Oh, what am I doing? Oh, I'm just
chewing up this manual here.
I'm just chewing up this manual here because there's a
hole in the window. Why are you doing that?
Well that's what wasps do.
Oh yeah.
Why are you doing what a wasp does?
Because there's a wasp trying to get in.
I'm copying the wasps.
This is how they build nests.
So I'm chewing this manual. Is that okay?
No.
No, that's odd.
That's not okay at all.
That's socially unacceptable.
There's a better solution.
There's better solutions.
Alright?
I could have bought some blue tack.
I didn't have to chew my...
A manual and...
And try and make a wasps nest plug out of it.

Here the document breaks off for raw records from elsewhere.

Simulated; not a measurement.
{"formula": "CdSe", "space_group": "P6_3mc", "property": "point defect", "of": {"defect": "interstitial Cd"}, "method": {"name": "r²SCAN+rVV10 supercell at one k-point, searched from several starting structures in PBEsol, corrected for its size, and set against HSE06's band edges, with the energies of the states that are stable or nearly so from a larger supercell of 96 atoms", "program": "VASP 6.6.1, with our DFT code for the band edges and the permittivity, and pydefect 0.10.1 for the correction", "known_error": "This sort of defect wasn't checked systematically, but donors' levels deeper than 0.1 eV were 0.4 eV from measured ones on average, and anion vacancies' 0.6 eV; formation energies were 0.5 eV off for Schottky and Frenkel pairs, nearly all in halides, and a like calculation of neutral oxygen vacancies was 0.8 eV off; those tests had no larger supercell."}, "notes": ["Charges from +2 to 0 were calculated, in a supercell of 48 atoms whose images lie 11.1 Å apart. There, at one mean-value k-point, away from Γ, VASP relaxed eight defect structures with PBEsol, and then, with r²SCAN+rVV10, the best at each charge that the defect held. A relaxation stops, often at its first step in the second functional, once it is predicted to gain under 4 meV more in the first or 8 meV in the second, and that gain is counted. One that runs out of steps may have up to 50 meV left. The size correction (after Kumagai and Oba) uses a static permittivity of 9.4 to 9.9 by axis."], "caution": "Some of these results are doubtful; see the notes after them.", "values": {"host_band_gap_eV": 1.58, "stable_charges": [2, 1, 0], "further_charges_may_be_stable": true, "transition_levels": [{"charges": "+2/+1", "above_valence_band_eV": 1.33, "below_conduction_band_eV": 0.26}, {"charges": "+1/0", "above_valence_band_eV": 1.56, "below_conduction_band_eV": 0.02}], "formation_energy_with_fermi_level_at_valence_band_top_eV": {"+2": -1.01, "+1": 0.32, "0": 1.88}, "formation_energy_with_fermi_level_in_mid_gap_eV": 0.58, "growth_for_these_energies": {"favours_the_defect": "most", "chemical_potentials_from_elements_at_0_K_eV": {"Cd": 0.0}, "in_equilibrium_with": ["elemental Cd"]}, "opposite_growth": {"chemical_potentials_from_elements_at_0_K_eV": {"Cd": -1.45}, "in_equilibrium_with": ["elemental Se"], "adds_to_formation_energy_eV": 1.45}, "unpaired_electrons": {"+2": 0, "+1": 1, "0": 0}, "capture_of_a_carrier": {"charge_before": 1, "captures": "hole", "zero_phonon_line_eV": 1.33, "relaxation_energy_eV": 0.44, "mean_phonon_energy_meV": 15, "huang_rhys_factor": 28.9, "classical_barrier_to_nonradiative_capture_eV": 0.45, "emission_peak_if_radiative_eV": 0.89, "emission_width_at_300_K_eV": 0.36}}, "structure": {"cell": {"a": 4.317, "c": 7.042}, "sites": [["Cd", "2b", "1/3", "2/3", 0], ["Se", "2b", "1/3", "2/3", 0.3757]], "relaxed_in": "r²SCAN+rVV10", "starting_structure": "a measured one from the Crystallography Open Database"}, "ground_state": {"method": "r²SCAN+rVV10", "program": "our DFT code", "energy_above_hull_meV_per_atom": 0, "magnetic_order": "none"}, "notes_on_the_results": {"notes": ["Aligned by the mean electrostatic potential, HSE06's valence-band top lies 0.27 eV below r²SCAN+rVV10's, and its conduction-band bottom 0.24 eV above r²SCAN+rVV10's, whose gap is 1.07 eV with the supercell's settings. Unless it is said below, a deep level stays put while those edges move, so its depth changes by that edge's shift.", "With r²SCAN+rVV10, VASP also relaxed the states that are stable or nearly so in a larger supercell, of 96 atoms whose images lie 14.1 Å apart, and corrected them likewise. That changed their energies by +0.07 eV at +2, −0.05 eV at +1 and −0.07 eV at 0. The results include those changes, while the structures, the relaxation that follows a capture and any other state's energy are the first cell's. Counting from the valence-band top, the first cell alone gave (+2/+1) at 1.45 eV; (+1/0) not settled. A still larger cell might move (+2/+1) by up to as much again, either way.", "At a charge of +2, it has 6 Se at 2.77 to 3.17 Å and 3 Cd at 3.08 Å. At a charge of +1, with one unpaired electron and 34% of the atoms' spin on one Cd, it has 6 Se at 2.83 to 3.37 Å and 6 Cd at 2.98 to 3.40 Å. At a charge of 0, it has 6 Cd at 2.89 to 3.30 Å and 6 Se at 2.95 to 3.47 Å.", "At a charge of +1 the defect can capture a hole from the valence-band top, which frees 1.33 eV. The atoms then move, by 5.7 amu^½ Å in mass-weighted distance, and give 0.44 eV to phonons, so the emission peaks at 0.89 eV. Of that relaxation, 0.14 eV is the correction for the cell's size, mostly for the ions' polarisation beyond it. The motion and its forces are only those within the cell. By the forces that set off that motion, the phonons' mean energy is 15 meV, and so the Huang–Rhys factor is 29. That makes the band 0.19 eV wide at half its height in the cold, and 0.36 eV at 300 K. The two states' parabolas cross 0.45 eV up, which is the classical barrier to capture without light. Any error in HSE06's gap passes into these energies. Stiff modes rule the phonons' mean energy, so the Huang–Rhys factor is a lower bound. In our tests in GaN, this method's emission peaks were 0.15 to 0.9 eV too low.", "No run was made at a negative charge, since the search stops where PBEsol shows no level of the defect's own for more electrons, so such a state isn't ruled out.", "With the Fermi level less than 0.50 eV above the valence-band top its energy is below zero, so it would form until it had pushed the Fermi level back.", "The level (+1/0) lies inside r²SCAN's own conduction band, and would leave the gap if it moved with that edge to HSE06's. The charge +1 is stable by only 0.12 eV, which is within this method's error, so it may not be stable at all. Each charge's spin was chosen in PBEsol, at a k-point that splits degenerate levels, so a higher one may be the true one. Only the nearest neighbours are listed, so longer bonds may be left out.", "The remaining notes are on the crystal's structure and ground state.", "At its size, the gap in r²SCAN+rVV10 is typically 20 to 40% too narrow, by our tests, and can be under half the real one."]}, "run_times": {"this_property": ["Our DFT code, r²SCAN single point, 2 runs (4 atoms): 6 s (108 k-points) and 7 s (486 k-points) on 4 vCPUs (AMD EPYC).", "Our DFT code, r²SCAN single point with band energies, 3 runs (4 atoms): from 5 s (108 k-points, bands at 3 k-points) to 8 s (108 k-points, bands at 64 k-points) on 4 vCPUs (AMD EPYC), summing to 20 s.", "Our DFT code, HSE06 single point (4 atoms, 196 k-points): 13 s on 16 vCPUs (AMD EPYC).", "Our DFT code, r²SCAN DFPT Γ-point phonons, permittivity and Born charges with their ground state (4 atoms, 245 k-points, 700-point k-mesh for the density and further k-points of its own for the field's response): 83 s on 4 vCPUs (AMD EPYC).", "pydefect, finite-size charge corrections, 11 runs: 2 to 4 s each on 4 vCPUs (AMD EPYC), summing to 29 s.", "Its runs, timed or not, include those on the perfect crystal, and any on an element, but not those behind its hull of competing phases."]}}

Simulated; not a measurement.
{"formula": "UN", "space_group": "R-3m", "property": "relaxed structure and ground state", "method": {"name": "r²SCAN+D4", "program": "dft", "in_general": "The crystal is relaxed with density functional theory in a plane-wave PAW code, using r²SCAN+D4, with spin. That is r²SCAN, a meta-GGA functional, with the D4 correction for dispersion forces. DFT starts from a learned potential's guess (PET-MAD or PET-OMat) where that lies near the starting structure, and from the starting structure too where the guess goes far. A few collinear magnetic orders are tried wherever a moment survives, and the relaxation keeps the starting symmetry unless such an order lowers it. All this is at 0 K, for perfectly ordered crystals, without zero-point energy, spin–orbit coupling or a Hubbard U. D4 adds an attraction between pairs of atoms, whose strength goes by their elements, their numbers of neighbours and their estimated charges, and a term for triples. For many elements the pairs' strength can change abruptly with the number of neighbours, which put steps of up to 40 meV per atom in the energies of their measured crystals as we scaled the cells. Such steps turned up with Be, Na, Mg, K, Ca, Cr, Mn, Fe, Co, Ni, Rb, Sr, Tc, Ru, Pd, In, Sn, Cs, Ba, Eu, Re, Os, Tl and Pb, though seldom with some of them. Smaller ones, of up to about 7 meV per atom, also turned up with some of the other elements, most often Mo and W.", "caveats": ["The moments on uranium are the spins alone, without the orbital moment, which opposes the spin and is usually as large or larger. The real moments on uranium, and their order, may be quite different, and in many such metals they vanish.", "Spin–orbit coupling, which is left out, splits the 5f bands of uranium, and DFT can miss strong correlation in them, so the real states at the Fermi level may be quite different.", "In our tests, r²SCAN's volumes for metals with moments on uranium ran from 4% too small to 7% too large."]}, "notes": ["The moments on uranium are the spins alone, without the orbital moment, which opposes the spin and is usually as large or larger. The real moments on uranium, and their order, may be quite different, and in many such metals they vanish.", "Uranium has no stable isotope, so this crystal is radioactive."], "caution": "Some of these results are doubtful; see the notes after them.", "values": {"volume_Å3_per_atom": 14.66, "density_g_per_cm3": 14.27, "formation_energy_eV_per_atom": -1.558, "band_gap_eV": 0.0, "magnetic_order": "antiferromagnetic", "net_spin_moment_μB_per_formula_unit": 0.0, "largest_atomic_spin_moment_μB": 1.52}, "structure": {"cell": {"a": 3.403, "c": 8.772}, "sites": [["U", "3a", 0, 0, 0], ["N", "3b", 0, 0, 0.5]], "relaxed_in": "r²SCAN+D4", "starting_structure": "a measured one from the Crystallography Open Database", "before_relaxation": {"space_group": "Fm-3m", "cell": {"a": 4.89}, "sites": [["U", "4a", 0, 0, 0], ["N", "4b", 0.5, 0.5, 0.5]]}}, "measured": ["Measured at an unlisted temperature, in space group Fm-3m: a = 4.890 Å (Monatshefte für Chemie 110, 1109, 1979; COD 1537957). The relaxed volume is 0.3% larger. The relaxed crystal is less symmetric than the measured one: its cell's shape differs by strains of up to 3.4%."], "notes_on_the_results": {"notes": ["Relaxed UN: space group R-3m, 2 atoms in the primitive cell, 14.66 Å³ per atom, 14.27 g/cm³", "The crystal began in space group Fm-3m with 2 atoms in the primitive cell, and lost some of that symmetry.", "Neighbours: U has 6 N at 2.45 Å and 12 U (6 at 3.40 and 6 at 3.52 Å) [UN₆ octahedron]. N has 6 U at 2.45 Å.", "Formation energy: −1.558 eV per atom, from α-U (space group Cmcm) and N₂ molecules.", "A partly filled 5f shell has several states in r²SCAN, and a calculation can end in one that is up to 0.1 eV per atom above the lowest, with another gap and another ranking of the magnetic orders. In our tests, r²SCAN's volumes for metals with moments on uranium ran from 4% too small to 7% too large. An order of the 5f electrons can distort a crystal far more here than it really does: in our tests in r²SCAN it strained a cubic one by 3.5%, where at most 0.07% has been measured. In our tests against measurement, r²SCAN bound U₂N₃ too strongly, by 0.12 to 0.15 eV per atom, though it had UN right.", "Magnetism: antiferromagnetic, with no net moment. Spins are parallel out to 3.40 Å, and opposed in all of the U–U pairs at 3.52 Å and in all at 4.90 Å. The spins form alternating (001) layers, 2.9 Å apart. In the usual cubic axes of the undistorted crystal, they are (111) layers. The pairs that N bridges at over 140° are U–N–U at 4.90 Å (180°), all opposed. The moments within atomic spheres, whose radii are about 0.4 of each atom's shortest bond and so grow with it, are U ±1.52 μB.", "This is the lowest state found from seven collinear starts. On the structure relaxed from parallel spins, rougher runs with fewer k-points give the states these energies in meV per U, by the share of U–U pairs that are opposed: parallel, 0; this order (half at 3.44 Å and all at 4.87 Å), +17.6; 1/3 at 3.44 Å and 1/3 at 4.87 Å, +36; 1/4 at 3.44 Å and half at 4.87 Å, +48. With each relaxed and with the full k-points, this state lies 10.6 meV per U below parallel spins. The list leaves out further states, from +80 up.", "This order ends lower than in the list, after a relaxation that strains the crystal by up to 3.9%.", "Band gap (r²SCAN+D4): none, so it is a metal. The density of states at the Fermi level, averaged over about 0.1 eV, is 0.62 per eV per atom. Spin–orbit coupling, which is left out, splits the 5f bands of uranium, and DFT can miss strong correlation in them, so the real states at the Fermi level may be quite different."], "on_the_method": {"caveats": ["An order of the 5f electrons can distort a crystal far more here than it really does: in our tests in r²SCAN it strained a cubic one by 3.5%, where at most 0.07% has been measured.", "In our tests against measurement, r²SCAN bound U₂N₃ too strongly, by 0.12 to 0.15 eV per atom, though it had UN right."]}}, "run_times": {"this_calculation": ["r²SCAN+D4 single point, 9 runs: from 2 s (2 atoms, 7×7×7 k-mesh, spin-polarised) to 19 s (8 atoms, 432 k-points, spin-polarised, light settings) on 4 vCPUs (AMD EPYC), summing to 79 s.", "r²SCAN+D4 relaxation, 3 runs (2 atoms, spin-polarised): from 17 s (15×15×15 k-mesh, 5 steps) to 32 s (20×20×20 k-mesh, 5 steps) on 4 vCPUs (AMD EPYC), summing to 71 s.", "r²SCAN+D4 relaxation, 3 runs (spin-polarised): from 23 s (4 atoms, 864 k-points, 6 steps) to 66 s (4 atoms, 4,000 k-points, 4 steps) on 16 vCPUs, summing to 2.2 min.", "r²SCAN+D4 single point with band energies (4 atoms, 4,000 k-points, bands at 396 k-points, spin-polarised): 24 s on 16 vCPUs (AMD EPYC).", "Together these used 52 vCPU-minutes."]}}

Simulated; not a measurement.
{"formula": "Rb3Ag2HP4O14", "space_group": "P-1", "property": "orbital make-up of the electronic states", "method": {"name": "r²SCAN, with Löwdin's projections of the states", "program": "our DFT code", "known_error": "In our tests on 61 crystals, our DFT code and VASP agreed within 0.05 eV on a centre and 1 point on a share nine times in ten, but another choice of orbitals often changes a share by 10 to 60% of itself, and typically moves a centre by 0.1 eV, or by 0.3 for an early metal's d and 0.7 for a metal's p."}, "notes": ["Our DFT code projects the states on free atoms' orbitals, made orthogonal by Löwdin's method, and our own script averages over energy, so counts and shares are approximate.", "A shell's centre is the mean energy of the middle 80% of its filled states, over all its element's atoms, and its marks are the means around their 10% and 90% points. Its count includes its share of the bonds, so a formally empty shell has one too.", "Energies are from the valence-band top, and states are counted down to −12 eV, or −17 for Rb 4p. A shell may have gaps between its marks, so its centre is a mean and needn't be a level. Weight in a distant band can pull a mark far out, and the centre too.", "The shares of the highest filled and the lowest empty state are means over any states that are degenerate with them. Those within 0.3 eV can differ, since a flatter band nearby can outweigh that state.", "The rest of the states lies in shells that aren't named, such as most elements' outer s, or in no orbital, as between the atoms. Most metals' empty p shells aren't projected on, so their neighbours' counts and shares take in part of that weight.", "These states are calculated without spin–orbit coupling, which would split Rb 4p.", "The remaining notes are on the crystal's structure and ground state.", "r²SCAN can choose the wrong magnetic order, or give one to a crystal that really has none."], "caution": "Some of these results are doubtful; see the notes after them.", "structure": {"cell": {"a": 5.581, "b": 5.837, "c": 13.092, "alpha": 90.86, "beta": 100.39, "gamma": 117.05}, "sites": [["Rb", "1a", 0, 0, 0], ["Rb", "2i", 0.2071, 0.8572, 0.5674], ["Ag", "2i", 0.0113, 0.7352, 0.2742], ["H", "1e", 0.5, 0.5, 0], ["P", "2i", 0.4122, 0.4633, 0.3419], ["P", "2i", 0.437, 0.6882, 0.1474], ["O", "2i", 0.2538, 0.1383, 0.817], ["O", "2i", 0.2724, 0.3863, 0.6215], ["O", "2i", 0.2794, 0.6236, 0.3765], ["O", "2i", 0.2753, 0.8297, 0.1656], ["O", "2i", 0.2912, 0.1928, 0.3715], ["O", "2i", 0.3506, 0.4424, 0.2144], ["O", "2i", 0.3557, 0.5699, 0.0338]], "relaxed_in": "r²SCAN", "starting_structure": "a calculated one from the Open Quantum Materials Database"}, "values": {"filled_shells": {"Rb 4p": {"electrons_per_atom": 6.0, "centre_eV": -8.9, "lower_mark_eV": -9.2, "upper_mark_eV": -8.4}, "Ag 4d": {"electrons_per_atom": 9.4, "centre_eV": -2.81, "lower_mark_eV": -5.1, "upper_mark_eV": -1.0}, "H 1s": {"electrons_per_atom": 0.4, "centre_eV": -8.49, "lower_mark_eV": -10.3, "upper_mark_eV": -5.5}, "P 3p": {"electrons_per_atom": 1.1, "centre_eV": -5.66, "lower_mark_eV": -9.2, "upper_mark_eV": -2.5}, "O 2p": {"electrons_per_atom": 5.0, "centre_eV": -3.34, "lower_mark_eV": -7.2, "upper_mark_eV": -1.0}}, "shares_within_0.3_eV_of_the_valence_band_top_percent": {"O 2p": 56, "Ag 4d": 38, "P 3p": 2, "the rest": 5}, "shares_within_0.3_eV_of_the_conduction_band_bottom_percent": {"Ag 4d": 48, "O 2p": 45, "P 3p": 1, "the rest": 5}, "shares_of_the_highest_filled_state_percent": {"O 2p": 57, "Ag 4d": 37, "P 3p": 1, "the rest": 5}, "shares_of_the_lowest_empty_state_percent": {"Ag 4d": 50, "O 2p": 42, "P 3p": 2, "the rest": 6}}, "ground_state": {"method": "r²SCAN", "program": "our DFT code", "energy_above_hull_meV_per_atom": 2, "magnetic_order": "antiferromagnetic"}, "notes_on_the_results": {"notes": ["What a shell has below the lowest energy that is counted, as in the 2s bands of N, O and F, is left out, so its count can be short. That limit may run through a band here, so the marks and centres of H 1s may depend on it.", "The highest energy at which Rb 4p holds most of the states is −8.65 eV, with no empty range between that and the next filled states.", "The remaining notes are on the crystal's structure and ground state.", "Without a U, the gap in r²SCAN of a compound with moments on an open d shell can be several times too narrow."]}, "run_times": {"this_property": ["Our DFT code, r²SCAN single point with density of states (48 atoms, 45 k-points, 300-point k-mesh for the density of states, spin-polarised): 5.6 min on 16 vCPUs (AMD EPYC)."]}}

If someone had seen that, they'd laugh at me, I'd be a subject of ridicule, I'd be a subject of shame, it would increase my social anxiety, I'd get a nickname, they'd call me the wasp, they would, they'd call you the wasp, if you did that, there was no one around to see it, but I was around to see it, and I found myself, shaming myself, I found myself, shame in myself, I found myself, I found myself, I found myself,
being a bit hard on myself
why can't you be normal
why the fuck can't you be in normal
why'd you have to do that
could you
what is wrong with you
what's wrong with you
that you couldn't stop yourself
and go
just cause wasps
make paper nests
doesn't mean that it's a good idea
for you to try and eat
an A4 sheet of paper
and make a wasps nest
okay
and I was shaming myself
I was shaming myself
for every time before
that I've done something like that
and experienced
being laughed at
being laughed that
that was most of my time in school
alright being pointed at
and laughed that
because you've done something mad
I'm aware that it's funny
I know it's funny
I'm telling you about it on my podcast
I can see that that is
humorous
and a good story
but I also don't like it
I don't like it because
it's not that it's not a choice
but when I have
when I experience burnout
the part of my brain that should step in and go, no, no, that's ridiculous.
Come on, be serious.
You're not chewing paper.
Be serious.
That bit's gone.
That bit's gone.
And the curiosity is then untethered.
Untethered curiosity.
And then the end result is doing something eccentric.
And then when you do something eccentric that invites social rejection and ridicule and then shame.
And in this case, I socially rejected and ridiculed myself.
and then experience shame.
Excentricity is what happens when
neurodivergent people are trying to meet their needs.
So what I'm working on is acceptance.
Accepting these things about myself.
It's not bad, it's not mean, doesn't hurt anyone.
It's not intended to hurt anybody.
The only victim is me looking silly, that's it.
So learning to accept these things about myself.
I had a great, great granite whose nickname was the horse.
Her real name was Magine, which it's Margaret.
It's Margaret, but it's if your mother is also called Margaret, you were called Magine.
And she's like, great, great grand-aunt or possibly just distant cousin on my ma's side.
And the story of why she was called the horse was,
this would have been around
probably 1910
so
Magine
she was a widow
her husband had died
for whatever reason
she was a youngish widow
and she had a little son
who was a teenager
now Magine was from
I think like rural
tipperary
quite poor
this is 19
10 so like she'd literally grown up in a stone hut with a thatched roof, she grew up in mud.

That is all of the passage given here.